When I was a nanny for two sweet girls, I would bring them to a few different playgroups every week. The girls had similar colouring to me and everyone assumed they were my kids, so sometimes moms would come up and ask me about their sleeping habits and napping habits, and I would have to let them know that I got off easy during the nights,  because I got to go home and leave the girls with their parents.

In other situations, when the moms wouldn't immediately give me the opportunity to clarify that I was a nanny, I was met with the mommy wars.  Sadly I bet a lot of you mommies know what I'm talking about here.  The bizarre behaviour that is exhibited between a groups of moms in regard to parenting do's and don'ts.  Let me give you an example:

Mom 1: Oh, she takes a bottle and then just goes to sleep on her own?

Nanny Emily: Yes, I just have to put her in the sling and she's out like a light.

Mom 1: My baby will only go to sleep if I nurse her.  But breastfeeding is so important so I don't mind.

Did you catch that catty comment? Not that I want to get nitty gritty about details, but I was actually feeding her a bottle of breast milk.  The mommy in question felt the need to throw that little comment in about breastfeeding as a tactic because she was jealous that her baby wouldn't just fall asleep on her own.

So why do we do it? Why do we spend our time judging each other and making each other feel inferior, when we should be supporting each other as we all fumble through raising our kids?

Now don't get me wrong, I don't want to hold hands with all the mothers of the world and sing Kumbaya.  The truth of the matter is, just because we have both kids doesn't mean we will get along.  If you were the type of person I hated in high school, chances are you will still annoy me.  What I have learned, though, is just because you might make me want to claw my eyes out when you open your mouth, it doesn't mean you won't give me a great tip on how to raise my kid.  I'll be honest, I will take any kind of advice I can get. If you have advice on how to rid my baby's belly of gas, or how to make him nap when all he wants to do is squeal, I'll take it (seriously...gas tips anyone???) So why is it that we make it so difficult for other mommies out there, when their parenting techniques are basically none of our business?

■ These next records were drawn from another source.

Simulation summary

1. CoPt$_{3}$Se$_{8}$ [#166], nanosheet, layer number N = 1: HSE06 density of states within about 0.2 eV of the Fermi level 0.332 states/eV per atom
2. YbPb [#123], (101) surface plane, 8.3 Å slab: HSE06 (remark: doubtful) density of states within about 0.2 eV of the Fermi level 0.320 states/eV per atom
3. La2Ni [C2/m]: HSE06 density of states within about 0.2 eV of the Fermi level 0.924 states/eV per atom
4. MnFe$_{3}$Ni [#107], (110) surface plane, 3.9 Å slab: HSE06 density of states within about 0.2 eV of the Fermi level 0.372 states/eV per atom, spin polarisation near the Fermi level -46.53 %, largest spin moment on one atom 3.661 μB
5. FeCo$_{2}$Ni$_{2}$ [#166], (0001) surface plane, 10.1 Å slab: GGA-PBEsol density of states within about 0.2 eV of the Fermi level 1.287 states/eV per atom, spin polarisation near the Fermi level -70.99 %, largest spin moment on one atom 2.436 μB
6. Fe$_{2}$CoPd$_{3}$ [#123], (110) surface plane, 3.7 Å slab: HSE06 (remark: doubtful: the cells may be in different spin or electronic states, so their differences needn't come from the stated change) density of states within about 0.2 eV of the Fermi level 0.329 states/eV per atom, spin polarisation near the Fermi level -34.08 %, largest spin moment on one atom 3.542 μB
7. PdAu$_{2}$Sn$_{6}$, film with its surfaces parallel to the (100) planes, roughly 10 angstroms thick, using the ordered phase's crystallographic axes, outermost tin atoms replaced by germanium: r²SCAN (remark: doubtful) density of states within about 0.2 eV of the Fermi level 0.493 states/eV per atom
8. Sc$_{2}$SbTe [#123], (110) surface plane, 14.5 Å slab: HSE06 density of states within about 0.2 eV of the Fermi level 0.416 states/eV per atom
9. ScZn$_{2}$ [#194], (10$\bar{1}$0) surface plane, 4.5 Å slab: HSE06 density of states within about 0.2 eV of the Fermi level 0.548 states/eV per atom
10. V2Ru2Ga [Cmcm], (001) surface, 8.3 Å film: LDA density of states within about 0.2 eV of the Fermi level 0.919 states/eV per atom
11. Zr4SnC2Se [P-6m2]: HSE03 density of states within about 0.2 eV of the Fermi level 0.327 states/eV per atom
12. Ag$_{5}$Sn [#12], (010) surface plane, 8.8 Å slab: HISS density of states within about 0.2 eV of the Fermi level 0.188 states/eV per atom
13. Y2Ni3 [Cmce], (110) surface, 6.6 Å film: GGA-PBEsol density of states within about 0.2 eV of the Fermi level 0.775 states/eV per atom
14. cubic palladium diselenide, (001) surface plane, 9.3 Å slab: r²SCAN density of states within about 0.2 eV of the Fermi level 0.412 states/eV per atom
15. TaNb$_{2}$O$_{6}$ [#136], (101) surface plane, 8.6 Å slab: r²SCAN density of states within about 0.2 eV of the Fermi level 0.379 states/eV per atom
16. In$_{5}$Te$_{2}$SeS$_{2}$ [#166], (11$\bar{2}$0) surface plane, 6.2 Å slab: r²SCAN density of states within about 0.2 eV of the Fermi level 0.176 states/eV per atom
17. Hf$_{5}$VRu$_{4}$ [#123], (110) surface plane, 4.5 Å slab: r²SCAN (remark: not the ground state; doubtful) density of states within about 0.2 eV of the Fermi level 0.696 states/eV per atom
18. V$_{9}$Mo$_{2}$ [#12], (110) surface plane, 4.0 Å slab: HISS density of states within about 0.2 eV of the Fermi level 0.624 states/eV per atom
19. LaIrAs$_{2}$ [#166]: GGA-PBEsol (remark: doubtful) density of states within about 0.2 eV of the Fermi level 0.069 states/eV per atom
20. BaCoSi [#129], (100) surface plane, 7.8 Å slab: r²SCAN density of states within about 0.2 eV of the Fermi level 0.625 states/eV per atom, spin polarisation near the Fermi level 5.94 %, largest spin moment on one atom 0.304 μB
21. TiNiGe$_{2}$ [#129], (100) surface plane, 5.5 Å slab: GGA-PBEsol density of states within about 0.2 eV of the Fermi level 0.757 states/eV per atom
22. NiSn2 [Pnma], (100) surface, 10.1 Å film: GGA-PBEsol density of states within about 0.2 eV of the Fermi level 0.668 states/eV per atom
23. Ni$_{4}$Au$_{2}$Sn$_{7}$ [#12], (100) surface plane, 13.2 Å slab: optPBE-vdW density of states within about 0.2 eV of the Fermi level 0.470 states/eV per atom
24. K$_{2}$NaZnF$_{6}$ [#225]: BEEF-vdW density of states within about 0.2 eV of the Fermi level 0.848 states/eV per atom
Q: What does PBE+D3(BJ) give for PbSnSb2 (R3m) (at 2 GPa)?
A: The lattice constant a is 4.313 Å, the lattice constant c is 27.82 Å, the density is 6.329 g/cm³, the mean distance to the nearest neighbour is 2.830 Å, the shortest distance from Pb to its first shell of neighbours is 2.936 Å and the longest distance from Pb to its first shell of neighbours is 2.936 Å.

Task: estimate the PBE+D3(BJ) result for IIn₂P (P3m1, no. 156) (external pressure of 6 GPa).
Answer: lattice constant a 3.942 Å, lattice constant c 22.07 Å, density 6.503 g/cm³, mean distance to the nearest neighbour 2.797 Å, shortest distance from In to its first shell of neighbours 2.449 Å and longest distance from In to its first shell of neighbours 3.130 Å

Q: What does PBE give for CSi3 (R3m) (+2.4% biaxial strain in the (0001) plane)?
A: The lattice constant a is 3.487 Å, the lattice constant c is 17.55 Å, the density is 2.595 g/cm³, the mean distance to the nearest neighbour is 2.049 Å, the shortest distance from Si to its first shell of neighbours is 1.925 Å and the longest distance from Si to its first shell of neighbours is 2.353 Å.

Q: What does r2SCAN+D3(BJ) give for SSeSn (P3m1, no. 156)?
A: The lattice constant a is 3.743 Å, the lattice constant c is 30.41 Å, the density is 5.169 g/cm³, the mean distance to the nearest neighbour is 2.632 Å, the shortest distance from Sn to its first shell of neighbours is 2.593 Å and the longest distance from Sn to its first shell of neighbours is 2.689 Å.

Task: estimate the PBEsol result for C₂SiTi (P3m1, no. 156).
Answer: lattice constant a 3.178 Å, lattice constant c 10.57 Å, density 3.588 g/cm³, mean distance to the nearest neighbour 1.935 Å, shortest distance from C to its first shell of neighbours 1.890 Å and longest distance from C to its first shell of neighbours 2.073 Å

Task: estimate the rev-vdW-DF2 result for Br₂Ni (R3̄m, no. 166) (external pressure of 3 GPa).
Answer: lattice constant a 3.587 Å, lattice constant c 17.23 Å, density 5.671 g/cm³, mean distance to the nearest neighbour 2.503 Å and mean distance from the Br site to its 3 nearest neighbours 2.503 Å
In the lab, Br2Ni (CdCl2 type, R-3m) at ambient pressure shows a = 3.708 Å. In the lab, Br2Ni (trigonal, R-3m) at ambient pressure shows a density of 5.098 g/cm³.

Task: estimate the PBEsol result for HfRu2NiSi4 (Pm).
Answer: lattice constant a 5.972 Å, lattice constant b 3.038 Å, lattice constant c 6.229 Å, density 8.111 g/cm³, mean distance to the nearest neighbour 2.352 Å and β of the conventional cell 91.97 °

Q: What does r2SCAN give for Ge₃S₃Sb₂Te₃ (Cm, no. 8) (-0.75% isotropic strain within the (100) plane)?
A: The lattice constant a is 13.05 Å, the lattice constant b is 5.845 Å, the lattice constant c is 8.835 Å, the density is 5.044 g/cm³, the mean distance to the nearest neighbour is 2.561 Å and the shortest distance from Te to its first shell of neighbours is 2.727 Å.

Q: What does rev-vdW-DF2 give for AlCl₂CrO₂ (Pmm2, no. 25) (uniaxial strain ∥ [010]: +3%)?
A: The lattice constant a is 3.140 Å, the lattice constant b is 3.884 Å, the lattice constant c is 7.686 Å, the density is 3.222 g/cm³, the mean distance to the nearest neighbour is 2.083 Å and the shortest distance from Cl to its first shell of neighbours is 2.311 Å.

Q: What does r2SCAN give for TlSe (P63/mmc)?
A: The lattice constant a is 5.126 Å, the lattice constant c is 5.848 Å, the density is 7.072 g/cm³, the mean distance to the nearest neighbour is 2.924 Å, the shortest distance from Se to its first shell of neighbours is 2.924 Å and the longest distance from Se to its first shell of neighbours is 2.959 Å.
Measurements on TlSe (tetragonal, I4/mcm) find a density of 8.2 g/cm³.

Task: estimate the PBE+D3(BJ) result for Ga₂SeTe (P3̄m1, no. 164) (uniaxial strain ∥ [11̄00]: +1.5%).
Answer: lattice constant a 3.975 Å, lattice constant c 16.20 Å, density 5.231 g/cm³, mean distance to the nearest neighbour 2.519 Å, shortest distance from Se to its first shell of neighbours 2.529 Å and longest distance from Se to its first shell of neighbours 2.544 Å

Task: estimate the r2SCAN result for CsCl-type CsBr (Pm-3m) (at 4 GPa).
Answer: lattice constant a 4.091 Å, density 5.160 g/cm³, mean distance to the nearest neighbour 3.543 Å, shortest distance from Cs to its first shell of neighbours 3.543 Å, longest distance from Cs to its first shell of neighbours 3.543 Å and change in volume -15.38 %
In experiments on CsBr (CsCl type (B2), Pm-3m) at ambient pressure, a = 4.29 Å (298 K). In experiments on CsBr (cubic, Pm-3m) at ambient pressure, the density is 4400 kg/m³ (298 K).

Q: What does PBEsol give for MnP-type GeNi?
A: The lattice constant a is 5.324 Å, the lattice constant b is 3.433 Å, the lattice constant c is 5.740 Å, the density is 8.313 g/cm³ and the mean distance to the nearest neighbour is 2.324 Å.
When GeNi (Pnma) is measured, a = 5.381, b = 3.428, c = 5.811 Å (diffraction, on the paper's own axes).

Task: estimate the PBE result for GaN₂Y (P3m1, no. 156).
Answer: lattice constant a 3.561 Å, lattice constant c 5.516 Å, density 5.116 g/cm³ and mean distance to the nearest neighbour 2.044 Å

Q: What does PBE+U give for Eu2Pd2Al (Fdd2)?
A: The lattice constant a is 10.30 Å, the lattice constant b is 15.72 Å and the lattice constant c is 5.984 Å.

Q: What does PBE give for B2 NiAl (Pm-3m) (+0.75% biaxial strain in the (111) plane)?
A: The lattice constant a is 2.903 Å, the density is 5.816 g/cm³, the mean distance to the nearest neighbour is 2.496 Å, the shortest distance from Ni to its first shell of neighbours is 2.496 Å, the longest distance from Ni to its first shell of neighbours is 2.520 Å and the strain normal to the (111) plane is -0.355 %.
In the lab, unstrained NiAl (B2, Pm-3m) shows a = 2.887 Å. In the lab, unstrained NiAl (Pm-3m) shows a density of 5.86 g/cm³.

My guess is it comes down to lack of sleep and feeling completely inferior/out of control in our parenting skills.  You can see it in the eyes of a first time mom who has a kid that is screaming during circle time.  That kid is probably hungry or tired, and the mom was just hoping they could last until the last song.  I've been there, and I am sure most of the other moms have been there too, so why do most of them give angelic looks down to their kid who just happens to be on their best behaviour today, instead of smiles and looks for support to the panicked, stressed mom who is now trying to stuff their kid in a snowsuit and hat, and get to the exit as quickly as possible?

The truth of the matter is, no matter how awful one or two moms are to you, no matter what they might say, or imply, or how many snarky looks you get when you wipe your kid's drool with their sock because you didn't bring a receiving blanket, trying to find support in other parents will help you stumble through this thing called parenthood.  I have met some pretty remarkable people in parks while pushing a swing, and it is nice to find a friend to meet for coffee while our babes are napping in their strollers.  It's worth the one bad experience for all the wonderful new friends you will meet venturing out into the parks, libraries, and playgroups your city has to offer.  Go and use your kid to make a new friend, just remember that they are just as sleep deprived as you, and you both should be fine.

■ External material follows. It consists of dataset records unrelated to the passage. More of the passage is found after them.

Task: estimate the optB88-vdW//rev-vdW-DF2 result for α-platinum tetraiodide (remark: not checked against measurements).
Answer: ΔfG at T = 200 °C, harmonic, referenced to Pt(s) + I2(g) at p(I2) = 1 bar -0.177 eV atom⁻¹, ΔfG at T = 300 °C, harmonic, referenced to Pt(s) + I2(g) at p(I2) = 1 bar -0.114 eV atom⁻¹ and ΔfG at T = 400 °C, harmonic, referenced to Pt(s) + I2(g) at p(I2) = 1 bar -0.052 eV atom⁻¹

Q: What does RPBE//rev-vdW-DF2 give for niobium triiodide (NbI3) in P6_3/mcm (remark: not checked against measurements; has imaginary modes; open d shells are described poorly without a U)?
A: The ΔfG at T = 200 °C, harmonic, referenced to Nb(s) + I2(g) at p(I2) = 1 bar is -0.138 eV atom⁻¹, the ΔfG at T = 300 °C, harmonic, referenced to Nb(s) + I2(g) at p(I2) = 1 bar is -0.080 eV atom⁻¹ and the ΔfG at T = 400 °C, harmonic, referenced to Nb(s) + I2(g) at p(I2) = 1 bar is -0.023 eV atom⁻¹.

Q: What does RPBE//rev-vdW-DF2 give for rock-salt zirconium monocarbide (remark: not checked against measurements)?
A: The harmonic formation free energy at 200 °C is -0.844 eV atom⁻¹, the harmonic formation free energy at 300 °C is -0.839 eV atom⁻¹ and the harmonic formation free energy at 400 °C is -0.835 eV atom⁻¹.

Q: What does r2SCAN+rVV10//rev-vdW-DF2 give for WAl12 in Im-3 (remark: not checked against measurements)?
A: The harmonic formation free energy at 200 °C is -0.053 eV atom⁻¹, the harmonic formation free energy at 300 °C is -0.051 eV atom⁻¹ and the harmonic formation free energy at 400 °C is -0.048 eV atom⁻¹.

Q: What does optB88-vdW//rev-vdW-DF2 give for tugarinovite (molybdenum dioxide) (remark: not checked against measurements)?
A: The ΔfG at T = 200 °C, harmonic, referenced to Mo(s) + O2(g) at p(O2) = 1 bar is -1.870 eV atom⁻¹, the ΔfG at T = 300 °C, harmonic, referenced to Mo(s) + O2(g) at p(O2) = 1 bar is -1.806 eV atom⁻¹ and the ΔfG at T = 400 °C, harmonic, referenced to Mo(s) + O2(g) at p(O2) = 1 bar is -1.744 eV atom⁻¹.

Task: estimate the rev-vdW-DF2 result for RhF5 in P21/c (remark: not checked against measurements; open d shells are described poorly without a U).
Answer: ΔfG at T = 200 °C, harmonic, referenced to Rh(s) + F2(g) at p(F2) = 1 bar -1.083 eV atom⁻¹, ΔfG at T = 300 °C, harmonic, referenced to Rh(s) + F2(g) at p(F2) = 1 bar -1.019 eV atom⁻¹ and ΔfG at T = 400 °C, harmonic, referenced to Rh(s) + F2(g) at p(F2) = 1 bar -0.956 eV atom⁻¹

Q: What does r2SCAN+rVV10//rev-vdW-DF2 give for Pt5P2 in C2/c (remark: not checked against measurements)?
A: The ΔGf(200 °C) in the harmonic approximation, relative to solid Pt and black P is -0.430 eV atom⁻¹, the ΔGf(300 °C) in the harmonic approximation, relative to solid Pt and black P is -0.429 eV atom⁻¹ and the ΔGf(400 °C) in the harmonic approximation, relative to solid Pt and black P is -0.428 eV atom⁻¹.

Q: What does optB88-vdW//rev-vdW-DF2 give for cubic scandium dodecaboride (remark: not checked against measurements)?
A: The harmonic formation free energy at 200 °C is -0.248 eV atom⁻¹, the harmonic formation free energy at 300 °C is -0.250 eV atom⁻¹ and the harmonic formation free energy at 400 °C is -0.252 eV atom⁻¹.

Task: estimate the optB88-vdW//rev-vdW-DF2 result for η2-CuAl in C2/m (remark: not checked against measurements).
Answer: harmonic formation free energy at 200 °C -0.219 eV atom⁻¹, harmonic formation free energy at 300 °C -0.218 eV atom⁻¹ and harmonic formation free energy at 400 °C -0.217 eV atom⁻¹

Q: What does optB88-vdW//rev-vdW-DF2 give for L12 NbZn3 in Pm-3m (remark: not checked against measurements)?
A: The harmonic formation free energy at 200 °C is -0.123 eV atom⁻¹, the harmonic formation free energy at 300 °C is -0.114 eV atom⁻¹ and the harmonic formation free energy at 400 °C is -0.106 eV atom⁻¹.

Task: estimate the optB88-vdW//rev-vdW-DF2 result for tantalum dihydride (TaH2) in Fm-3m (remark: not checked against measurements).
Answer: ΔfG at T = 200 °C, harmonic, referenced to Ta(s) + H2(g) at p(H2) = 1 bar 0.149 eV atom⁻¹, ΔfG at T = 300 °C, harmonic, referenced to Ta(s) + H2(g) at p(H2) = 1 bar 0.196 eV atom⁻¹ and ΔfG at T = 400 °C, harmonic, referenced to Ta(s) + H2(g) at p(H2) = 1 bar 0.244 eV atom⁻¹

Q: What does optB88-vdW//rev-vdW-DF2 give for nickel nitride (Ni3N) in P6_322 (remark: not checked against measurements)?
A: The ΔfG at T = 200 °C, harmonic, referenced to Ni(s) + N2(g) at p(N2) = 1 bar is 0.083 eV atom⁻¹, the ΔfG at T = 300 °C, harmonic, referenced to Ni(s) + N2(g) at p(N2) = 1 bar is 0.103 eV atom⁻¹ and the ΔfG at T = 400 °C, harmonic, referenced to Ni(s) + N2(g) at p(N2) = 1 bar is 0.123 eV atom⁻¹.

Anyone have an experience with a "mean mom"?

Happy Tuesday!

2 comments:

  1. Back in my day when my kiddies were Cillian's size, we used to dope them with Gripe Water. Course that was 30 years ago and I think they probably had alcohol in it then.

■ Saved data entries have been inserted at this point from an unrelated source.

Formula, Space group, System, Functional, Remark, Result, measured
HfSSe, #6, -, PBE+D3(BJ), -, calculated widest gap near the Fermi level 0.299 eV; calculated gap between filled and empty levels 0.299 eV, -
InGaAsP, P3m1, "(11-20) surface, 4.1 Å film", PBE0@PBE, -, calculated band gap 3.27 eV, -
AlInScY₂N₅, #44, -, hybrid DFT (HSE06), doubtful: it includes the strain energy of another functional's geometry, energy of mixing from Sc3InAlN5 and Y3InAlN5 in the Imm2 structure 9.871 meV/atom, -
α-GeSe, Pnma, "sheet, 2 layers", RPBE, -, mean electron mass 0.16 m_e, -
HgTe, F-43m, -, DFT-PBEsol, -, volume 34.4 Å³/atom, volume 33.70 Å³/atom (diffraction)
zinc-blende indium monoarsenide (110) surface, #216, 8.8 Å thick film, DFT (LDA), -, ionization energy 5.01 eV, ionisation energy 5.42 eV ((110) face)
potassium lutetium sulfide, #12, "P-on-S substitution (P_S), (101̄0)-oriented, in-plane biaxial strain of -1.5%, 1 of 18 sites doped", DFT-PBEsol, -, net spin moment of the cell 0.925 μB; largest spin moment on one atom 0.329 μB, -
ordered Cd₀.₅Hg₀.₅Se, #156, "neutral Cd-on-Hg antisite defect (Cd_Hg), supercell of 36 atoms", r2SCAN+rVV10, -, calculated gap between filled and empty levels 0.091 eV, -
alpha-GeTe, R3m, -, PET-OMAD-S (machine-learned potential), -, volume 26.1 Å³/atom, GeTe (Fm-3m): volume 27.27 Å³/atom (diffraction)
ZnGeCl₆, #5, "isolated sheet, 2-layer", HSE06@PBE, -, ionization energy 8.69 eV, -
RbKH2In2B2P4O18, P1, -, PBEsol+D3(BJ), -, energy of mixing from KHInBP2O9 and RbHInBP2O9 in the P-1 structure 0.786 meV/atom, -
AlGaIn₂O₆, #146, -, DFT-PBEsol, -, mean electron mass 0.23 m_e, -
beta-indium(II) selenide, #194, "isolated sheet, 3-layer", PBE+D3(BJ), -, mean distance to the nearest neighbour 2.661 Å; height between the outermost atoms 22.13 Å; mean spacing of the layers 8.374 Å, -
ordered Bi₂S₁.₅Se₁.₅, #6, -, DFT (LDA), -, hole mass (harmonic mean over directions) 1.320 m_e, -
MoTiN (110) surface, #74, 7.4 Å thick film, SevenNet-l3i5 (machine-learned potential), -, surface energy 2.20 J/m2, -
ordered Ga₀.₁₂₅Al₀.₈₇₅, #65, "neutral Ga monovacancy (V_Ga), 32-atom cell, Ga-rich growth conditions", DFT-PBEsol, -, defect formation energy 0.61 eV, -
C14 Fe₂Nb, -, -, DFT (LDA), doubtful, net moment 0.13 μB/atom, -
HfGeO4, Cmmm, "(100) surface, 12.9 Å film", DFT-PBEsol, -, ionization energy 7.84 eV, -
ReSTe, #160, "isolated sheet, 3-layer", r2SCAN+rVV10+SOC, -, cleavage energy 0.45 J/m2, -
GaIn₃Se₃S, #156, "neutral Se-on-S antisite defect (Se_S), 32-atom simulation cell, with respect to the elemental phases", PET-OMat-S+D3(BJ) (machine-learned potential), -, defect formation energy 0.22 eV, -
ordered Hf₀.₅Ti₀.₅O₂, -, "(100) slab, thickness ≈ 8 Å, S substituted for the outermost O", DFT-PBE, -, electron affinity 4.43 eV, -
2H-AuAlO2, P63/mmc, -, MACE-MPA-0 (machine-learned potential), -, volume 11.5 Å³/atom, -
Al₄CuIr (100) surface, #97, 9.1 Å thick film, DFT-PBE, -, density of states within about 0.2 eV of the Fermi level 0.387 states/eV per atom, -
AgZr₂, -, "(001) slab, thickness ≈ 12 Å, Hf substituted for the outermost Zr", DFT (r2SCAN), -, density of states within about 0.2 eV of the Fermi level 1.446 states/eV per atom, -
tetragonal tungsten silicide (001) surface, #139, 7.8 Å thick film, SevenNet-0 (machine-learned potential), -, surface energy 1.24 J/m2, -
GaInSc₂Si₄O₁₄, #5, -, vdW-DF2, -, hole mass (harmonic mean over directions) 2.529 m_e, -
CoNi2Si6, Immm, "(001) surface, 11.3 Å film", DFT-PBEsol, -, mean distance to the nearest neighbour 2.294 Å; distance between the film's outermost nuclei 9.474 Å; shortest distance between two atoms 2.249 Å, -
defect chalcopyrite CdAl2Se4, I-4, "Au substituting for Cd, 1 in 5", DFT (r2SCAN), -, net spin moment of the cell 0.999 μB; largest spin moment on one atom 0.249 μB, -
AlGa₂As₃, #4, "Te-on-As substitution (Te_As) (next to 3 Al and 1 Ga), substitution level 1/12", mBJ, -, calculated widest gap near the Fermi level 1.535 eV; calculated gap between filled and empty levels 0.000 eV, -
ordered Sn₀.₅Si₀.₅O₂, #65, "neutral O monovacancy (V_O) (3-fold site), 24-atom simulation cell, with respect to the elemental phases", PBE+D3, doubtful: it includes the strain energy of another functional's geometry, defect formation energy 3.34 eV, -
KFeSe2, C2, "neutral Fe vacancy, 32-atom cell", DFT (r2SCAN), -, net spin moment of the cell 2 μB; largest spin moment on one atom 3.346 μB, -
beta-MnNi (110) surface, -, 4.1 Å thick film, revPBE, -, density of states within about 0.2 eV of the Fermi level 0.599 states/eV per atom; spin polarisation near the Fermi level -22.61 %; largest spin moment on one atom 3.853 μB, -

    Chris' Nana Lawson used to take the babies when they were screaming bloody murder with gas, toss them on their bellies and put them across her lap and pound away on their wee backs. (OK it probably wasn't that rough but it seemed like that to this overprotective Mom) Sure enough within 5 minutes she would get a few man-sized burps from them and the screaming stopped!

    ReplyDelete
    Replies
    1. Nan Lawson did this??? great tip, and now whenever I am doing it I can tell Chris it's a Lawson thing and he can't complain about my tactics!